Gather all lines in the records below that include the word "orbit".

(Source records)
# # # #
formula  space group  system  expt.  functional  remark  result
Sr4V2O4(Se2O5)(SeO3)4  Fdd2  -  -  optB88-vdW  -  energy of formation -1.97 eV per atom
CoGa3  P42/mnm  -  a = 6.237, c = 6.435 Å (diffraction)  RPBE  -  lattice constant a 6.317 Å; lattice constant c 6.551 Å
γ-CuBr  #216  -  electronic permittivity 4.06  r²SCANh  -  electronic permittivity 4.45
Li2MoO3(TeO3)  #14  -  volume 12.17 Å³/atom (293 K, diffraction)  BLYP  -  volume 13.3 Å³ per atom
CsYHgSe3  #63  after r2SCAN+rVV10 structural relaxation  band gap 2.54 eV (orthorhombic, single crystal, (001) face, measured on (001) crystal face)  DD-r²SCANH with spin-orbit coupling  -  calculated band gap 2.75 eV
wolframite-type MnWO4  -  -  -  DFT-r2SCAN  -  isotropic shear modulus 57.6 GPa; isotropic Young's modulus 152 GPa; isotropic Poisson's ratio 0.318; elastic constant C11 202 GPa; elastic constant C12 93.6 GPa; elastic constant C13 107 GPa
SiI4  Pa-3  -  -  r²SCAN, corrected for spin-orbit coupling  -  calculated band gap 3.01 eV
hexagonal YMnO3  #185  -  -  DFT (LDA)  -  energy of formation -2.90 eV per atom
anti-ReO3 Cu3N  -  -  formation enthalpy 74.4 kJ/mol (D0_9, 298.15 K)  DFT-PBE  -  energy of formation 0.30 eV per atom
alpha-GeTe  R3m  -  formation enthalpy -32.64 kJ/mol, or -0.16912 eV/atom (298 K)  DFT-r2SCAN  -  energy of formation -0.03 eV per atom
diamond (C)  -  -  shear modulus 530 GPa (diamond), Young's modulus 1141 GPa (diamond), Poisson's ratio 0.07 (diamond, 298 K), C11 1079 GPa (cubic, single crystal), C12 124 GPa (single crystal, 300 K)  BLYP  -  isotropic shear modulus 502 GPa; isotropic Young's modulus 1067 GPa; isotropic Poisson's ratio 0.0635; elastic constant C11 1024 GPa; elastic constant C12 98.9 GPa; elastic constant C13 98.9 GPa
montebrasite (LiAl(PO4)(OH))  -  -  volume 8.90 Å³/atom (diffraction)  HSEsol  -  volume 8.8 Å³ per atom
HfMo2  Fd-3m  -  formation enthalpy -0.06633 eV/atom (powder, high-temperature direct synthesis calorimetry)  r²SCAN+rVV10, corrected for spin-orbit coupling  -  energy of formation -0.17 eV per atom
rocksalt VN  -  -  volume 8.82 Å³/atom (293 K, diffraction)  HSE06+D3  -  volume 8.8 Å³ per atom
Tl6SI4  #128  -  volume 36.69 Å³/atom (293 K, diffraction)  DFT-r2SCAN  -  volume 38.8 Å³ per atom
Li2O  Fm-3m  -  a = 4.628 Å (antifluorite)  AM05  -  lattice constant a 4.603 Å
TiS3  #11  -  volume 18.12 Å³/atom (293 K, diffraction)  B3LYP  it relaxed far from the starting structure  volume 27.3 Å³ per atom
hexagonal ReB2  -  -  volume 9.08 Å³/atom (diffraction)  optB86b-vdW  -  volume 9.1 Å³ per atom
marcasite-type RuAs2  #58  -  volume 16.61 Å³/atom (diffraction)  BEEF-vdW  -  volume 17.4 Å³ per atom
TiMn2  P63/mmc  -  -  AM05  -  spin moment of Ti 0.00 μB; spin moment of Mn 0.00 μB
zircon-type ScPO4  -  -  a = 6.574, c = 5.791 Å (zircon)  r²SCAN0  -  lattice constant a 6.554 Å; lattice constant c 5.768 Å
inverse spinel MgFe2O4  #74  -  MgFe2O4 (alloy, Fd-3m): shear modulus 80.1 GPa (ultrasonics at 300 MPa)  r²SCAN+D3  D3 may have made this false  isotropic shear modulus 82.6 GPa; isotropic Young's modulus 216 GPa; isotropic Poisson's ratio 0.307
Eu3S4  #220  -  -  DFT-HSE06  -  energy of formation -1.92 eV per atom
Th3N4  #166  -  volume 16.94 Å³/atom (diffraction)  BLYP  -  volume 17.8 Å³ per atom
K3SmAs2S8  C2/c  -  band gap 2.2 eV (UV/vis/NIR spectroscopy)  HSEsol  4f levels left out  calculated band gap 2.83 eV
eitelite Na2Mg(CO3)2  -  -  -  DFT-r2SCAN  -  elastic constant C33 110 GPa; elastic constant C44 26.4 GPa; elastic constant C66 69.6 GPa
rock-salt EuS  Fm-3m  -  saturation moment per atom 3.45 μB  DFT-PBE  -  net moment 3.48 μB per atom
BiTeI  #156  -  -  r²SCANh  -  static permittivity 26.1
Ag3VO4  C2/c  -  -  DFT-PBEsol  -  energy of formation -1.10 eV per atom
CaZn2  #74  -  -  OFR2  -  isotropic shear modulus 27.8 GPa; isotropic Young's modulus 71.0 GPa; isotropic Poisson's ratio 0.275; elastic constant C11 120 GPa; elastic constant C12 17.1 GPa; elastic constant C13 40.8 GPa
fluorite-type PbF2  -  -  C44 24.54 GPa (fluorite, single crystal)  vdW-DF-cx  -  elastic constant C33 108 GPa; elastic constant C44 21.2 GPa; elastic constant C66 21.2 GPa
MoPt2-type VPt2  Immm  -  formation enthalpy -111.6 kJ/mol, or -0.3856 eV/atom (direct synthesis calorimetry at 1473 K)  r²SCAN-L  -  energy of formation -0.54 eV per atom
# # # #
#### ANSWER TO THIS PROBLEM:
CsYHgSe3  #63  after r2SCAN+rVV10 structural relaxation  band gap 2.54 eV (orthorhombic, single crystal, (001) face, measured on (001) crystal face)  DD-r²SCANH with spin-orbit coupling  -  calculated band gap 2.75 eV
SiI4  Pa-3  -  -  r²SCAN, corrected for spin-orbit coupling  -  calculated band gap 3.01 eV
HfMo2  Fd-3m  -  formation enthalpy -0.06633 eV/atom (powder, high-temperature direct synthesis calorimetry)  r²SCAN+rVV10, corrected for spin-orbit coupling  -  energy of formation -0.17 eV per atom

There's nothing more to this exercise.